Assignment: From the entries below, return exactly the lines beginning at the one that contains "Task: estimate the PBE+D4" and ending at the one that contains "Answer: cell volume per atom 25.3 Å3/atom", both of them included, and only those lines.

Stored items
Calculated properties

Compound	Case	Functional	Remark	Electric quadrupole coupling constant C_Q of the O-17 nucleus [MHz]
InGaZnO4 (amorphous, low density, 5.24 g/cm³)	O atom (bonded to 2 In and 2 Zn; 2.44 Å from the defect) at interstitial H (charge -1; as H on metal; nearest metals Zn at 1.8 Å, In at 1.9 Å, Zn at 2.7 Å, Ga at 2.7 Å and In at 2.8 Å)	HSE06 on r2SCAN geometries	such values missed their lab check; a learned potential made the glass; usually not the lowest form at this charge; includes a lasting rearrangement of the glass	-1.23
Task: estimate the GGA-PBEsol result for GeSiO4 (space group P321).
Answer: cell volume per atom 16.8 Å3/atom

Task: estimate the LDA result for Hf3Nb3CrN7 (space group Cm, No. 8) ((010)-plane biaxial strain: -0.75%).
Answer: cell volume per atom 10.4 Å3/atom

Q: What does LDA give for Mg2Y (space group P63/mmc)?
A: The cell volume per atom is 24.7 Å3/atom.

Task: estimate the GGA-PBEsol result for HfMoN2 (space group P-3m1, No. 164) (ordered P-3m1 structure with 8% unlike-atom pairs).
Answer: cell volume per atom 10.7 Å3/atom

Task: estimate the r²SCAN result for InGaAlP3 (space group Cm).
Answer: cell volume per atom 22.0 Å3/atom

Experiment gives unstrained BN (P63/mmc) a volume of 9.04 Å³/atom (diffraction).
Q: What does rev-vdW-DF2 give for h-BN (space group P63/mmc) (+0.75% uniaxial strain along [0001])?
A: The cell volume per atom is 9.0 Å3/atom.

Task: estimate the PBE+D3(BJ) result for Pt2SSe3 (space group P2/m, No. 10) (under uniaxial strain of -1.5% in the [010] direction).
Answer: cell volume per atom 19.1 Å3/atom

Task: estimate the PET-OMAD-S (machine-learned potential) result for Mg2GeSiN4 (space group Pc, No. 7) (under uniaxial strain of +2% in the [100] direction).
Answer: cell volume per atom 11.4 Å3/atom

Experimentally, unstrained Cs2O (R-3m) has a volume of 33.10 Å³/atom (diffraction).
Q: What does revPBE+D3(BJ) give for anti-CdCl2-type Cs2O (space group R-3m, No. 166) ((0001)-plane biaxial strain: -2.25%)?
A: The cell volume per atom is 33.1 Å3/atom.

Task: estimate the GGA-PBEsol result for Ga2AlSbAs2 (space group Imm2, No. 44).
Answer: cell volume per atom 24.8 Å3/atom

As measured, unstrained GaAs (F-43m) has a volume of 22.59 Å³/atom (diffraction).
Q: What does bond-order (force field) give for GaAs ((110)-plane biaxial strain: +1%)?
A: The cell volume per atom is 23.0 Å3/atom.

Q: What does GGA-PBE give for AgCu3O2 (space group R-3m, No. 166) (pressure: 16 GPa)?
A: The cell volume per atom is 12.7 Å3/atom.

Task: estimate the MACE-MPA-0 (machine-learned potential) result for HfW3Mo2N6 (space group P-3m1, No. 164) ((0001)-plane biaxial strain: -2%).
Answer: cell volume per atom 10.0 Å3/atom

Task: estimate the rigid-ion Morse (force field) result for SnSi2O6 (space group C222, No. 21).
Answer: cell volume per atom 16.8 Å3/atom

Task: estimate the PBE+D4 result for MgZnO2 (space group Cmmm) (started as Cmmm (form 1)).
Answer: cell volume per atom 12.7 Å3/atom

Task: estimate the LAK result for MgZnSe2 (space group P-4m2, No. 115) ((100)-plane biaxial strain: +0.5%).
Answer: cell volume per atom 25.3 Å3/atom

Q: What does PBE+D3(BJ) give for PbSrGe2O6 (space group P4/mmm, No. 123)?
A: The cell volume per atom is 11.7 Å3/atom.

Task: estimate the LDA result for Ti6AlSiC4 (space group P-6m2, No. 187).
Answer: cell volume per atom 11.8 Å3/atom

Task: estimate the WC result for Mg3ZnO4 (space group Pmmm, No. 47) (under uniaxial strain of -2% in the [100] direction).
Answer: cell volume per atom 9.4 Å3/atom

Task: estimate the GGA-PBEsol result for Sn4SSe3 (space group P4/mmm, No. 123).
Answer: cell volume per atom 25.6 Å3/atom

Task: estimate the GGA-PBEsol result for YSc3InN5 (space group Cm, No. 8) ((010)-plane biaxial strain: -1%).
Answer: cell volume per atom 11.9 Å3/atom

Q: What does r²SCAN give for PtCo3GeSi3 (space group Pm, No. 6) ((001)-plane biaxial strain: +1.2%)?
A: The cell volume per atom is 12.9 Å3/atom.

Experiment gives BaGe (Cmcm) a volume of 32.45 Å³/atom (diffraction).
Task: estimate the PET-OMAD-S (machine-learned potential) result for BaGe (space group P63/mmc, No. 194) (wurtzite input cell).
Answer: cell volume per atom 45.9 Å3/atom

Task: estimate the GFN1-xTB (tight binding) result for B2NP (space group P-6m2, No. 187) (remark: doubtful: it relaxed to a cell whose proportions differ from the given one's by over 8%).
Answer: cell volume per atom 11.7 Å3/atom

Output of the exercise:
Task: estimate the PBE+D4 result for MgZnO2 (space group Cmmm) (started as Cmmm (form 1)).
Answer: cell volume per atom 12.7 Å3/atom

Task: estimate the LAK result for MgZnSe2 (space group P-4m2, No. 115) ((100)-plane biaxial strain: +0.5%).
Answer: cell volume per atom 25.3 Å3/atom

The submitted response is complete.